James Whale, best known as the director of Frankenstein and Bride of Frankenstein.
WHAT: I don't really know anything about this film, and I don't want to know, not before seeing it tonight. All I need to be excited is to know that its' the film Whale made between The Old Dark House and The Invisible Man. A fertile period for the director indeed.
WHERE/WHEN: 8:25 PM tonight only at the Castro Theatre.
WHY: Thirteen of the 264 pages of the handsome new fifth edition of the Noir City Annual, available for sale this week only on the mezzanine of the Castro during the Noir City festival, are devoted to an interview with festival founder Eddie Muller, conducted by Jesse Fankhausen. This interview is a must-read, not only for Noir City supporters, but for anyone interested in the last ten or so years of classic film exhibition in this country, and particularly here in San Francisco. There's more candid information about this festival's storied relationships with the Castro Theatre and other Frisco Bay venues it's been associated with, than I've ever seen committed to text.
At one point in the interview, Muller asks "why haven't other genres gotten this treatment?" It's a question I asked (completely independently- the interview was conducted over a year ago and I didn't read it until yesterday) in my article about last year's festival. I still am not quite sure of the answer, but at the risk of repeating myself, I'll observe again that one of my favorite things about Noir City is that its programming doesn't reflect a genre-purist approach. Noir is its main mission, but the festival is also a showcase for borderline noirs of interest to aficionados and deserving of wider exposure. Already this week's audiences have seen one film that falls in that border zone if not well beyond it: Curse of the Demon, a bona fide horror movie made by a director (Jacques Tourneur) and starring two actors (Dana Andrews and Peggy Cummins) frequently associated with noir.

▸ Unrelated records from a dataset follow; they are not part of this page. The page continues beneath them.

Simulation summary

- CaMg5As4 (P-3m1), evaluated at temperature T = 600 K: r2SCAN meta-GGA phonon thermal conductivity in the a direction inside one 100 nm grain 1.0 W/m·K, b-axis lattice thermal conductivity of a single 100 nm grain 1.0 W/m·K, single-grain lattice thermal conductivity κ_l (c axis, 100 nm grain) 0.94 W/m·K
- SrGeN2 (C2/c), evaluated at temperature T = 300 K: r2SCAN meta-GGA phonon thermal conductivity in the a direction inside one 100 nm grain 3.2 W/m·K, b-axis lattice thermal conductivity of a single 100 nm grain 3.2 W/m·K, single-grain lattice thermal conductivity κ_l (c axis, 100 nm grain) 1.7 W/m·K
- AgCrZrS4 (Imma), at 600 K: r2SCAN meta-GGA phonon thermal conductivity in the a direction inside one 100 nm grain 1.1 W/m·K, b-axis lattice thermal conductivity of a single 100 nm grain 1.2 W/m·K, single-grain lattice thermal conductivity κ_l (c axis, 100 nm grain) 0.71 W/m·K
- RbLuS2 (R-3m), evaluated at temperature T = 600 K: r2SCAN+rVV10 phonon thermal conductivity in the a direction inside one 100 nm grain 2.2 W/m·K, b-axis lattice thermal conductivity of a single 100 nm grain 2.2 W/m·K, single-grain lattice thermal conductivity κ_l (c axis, 100 nm grain) 1.2 W/m·K
- VSb3Se8 (R-3m), evaluated at temperature T = 600 K: r2SCAN+rVV10 (remark: metallic, and in good metals electrons carry most of the heat; the lattice part leaves out scattering by electrons, so may be too high) phonon thermal conductivity in the a direction inside one 100 nm grain 3.0 W/m·K, b-axis lattice thermal conductivity of a single 100 nm grain 3.0 W/m·K, single-grain lattice thermal conductivity κ_l (c axis, 100 nm grain) 0.45 W/m·K
- EuTiO3Cl (C2/m), evaluated at temperature T = 600 K: r2SCAN meta-GGA phonon thermal conductivity in the a direction inside one 100 nm grain 1.8 W/m·K, b-axis lattice thermal conductivity of a single 100 nm grain 2.7 W/m·K, single-grain lattice thermal conductivity κ_l (c axis, 100 nm grain) 1.0 W/m·K
- InAlTeO6 (P-31c), evaluated at temperature T = 600 K: r2SCAN meta-GGA phonon thermal conductivity in the a direction inside one 100 nm grain 5.3 W/m·K, b-axis lattice thermal conductivity of a single 100 nm grain 5.3 W/m·K, single-grain lattice thermal conductivity κ_l (c axis, 100 nm grain) 4.7 W/m·K
- BaSn2S5 (Pccn), evaluated at temperature T = 300 K: r2SCAN+rVV10 phonon thermal conductivity in the a direction inside one 100 nm grain 2.0 W/m·K, b-axis lattice thermal conductivity of a single 100 nm grain 1.1 W/m·K, single-grain lattice thermal conductivity κ_l (c axis, 100 nm grain) 0.62 W/m·K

Computed values

Within r2SCAN, YCuGa [Imm2] is found to have a calculated electronic band gap of 0.0 eV.
Within HSE06, wolframite-type MnMoO4 is found to have a calculated electronic band gap of 2.8 eV.
HoO(OH) [R3m] was studied in HSE06 (remark: 4f levels left out), where its calculated electronic band gap equals 6.3 eV.
Li5MgPbBi [R3m] was studied in HSE06, where its calculated electronic band gap equals 0.1 eV.
Cs2AsBrCl4 [I4mm] was studied in DD-RSH-CAM with spin-orbit coupling, where its calculated electronic band gap equals 5.5 eV.
Within HSE06, LiBF4 [I41/amd] is found to have a calculated electronic band gap of 11.2 eV.
KCaBi [P4/nmm] was studied in DD-r2SCANH with spin-orbit coupling, where its calculated electronic band gap equals 1.8 eV.
Within DD-r2SCANH with spin-orbit coupling, BaY2F8 [C2/m] is found to have a calculated electronic band gap of 12.5 eV.
ordered Mg0.8Zn0.2O [C2/m] was studied in GW (G₀W₀@r2SCAN), where its calculated electronic band gap equals 6.5 eV.
Within HSE06, Lu2(CN2)3 [R32] is found to have a calculated electronic band gap of 4.9 eV.
Within HSE06, Ba2MgCoO6 [Fm-3m] is found to have a calculated electronic band gap of 0.1 eV.
NdCuS2 [P21/c] was studied in HSE06 (remark: 4f levels left out), where its calculated electronic band gap equals 2.1 eV.
MgHPO4 [P21] was studied in DD-r2SCANH, where its calculated electronic band gap equals 10.1 eV.
Within r2SCAN+U, TbMnO3 [Pnma] (remark: 4f levels left out) is found to have a calculated electronic band gap of 0.5 eV. Experiment gives it a smallest direct gap of 1.7 eV (single crystal, 295 K, ellipsometry).
Eu2In [Pnma] was studied in PBE, where its calculated electronic band gap equals 0.0 eV.
Within HSEsol, Cu2ZnB2S5 [P1] is found to have a calculated electronic band gap of 2.7 eV.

Despite having been made by Whale, I don't believe The Kiss Before The Mirror is a horror film, but nor does it fit anywhere near the traditionally-defined noir period of 1941-1958 or so, having been made in 1933. It's part of a what the festival is calling a "Pre-Code Proto-Noir Triple Bill" along with William Wyler's 1931 A House Divided and the ultra-obscure (only 5 imdb votes!) Laughter In Hell from 1933. I'm grateful Noir City is able to shine its spotlight on pre-code films for the second year in a row. For those of us who can't get enough of seeing the spottily-enforced censorship of the 1930-1934 period on the big screen, and who can't wait for the Roxie's next pre-code series to kick off in about a month, attendance at the Castro tonight is a must.
HOW: All three films tonight screen in 35mm prints.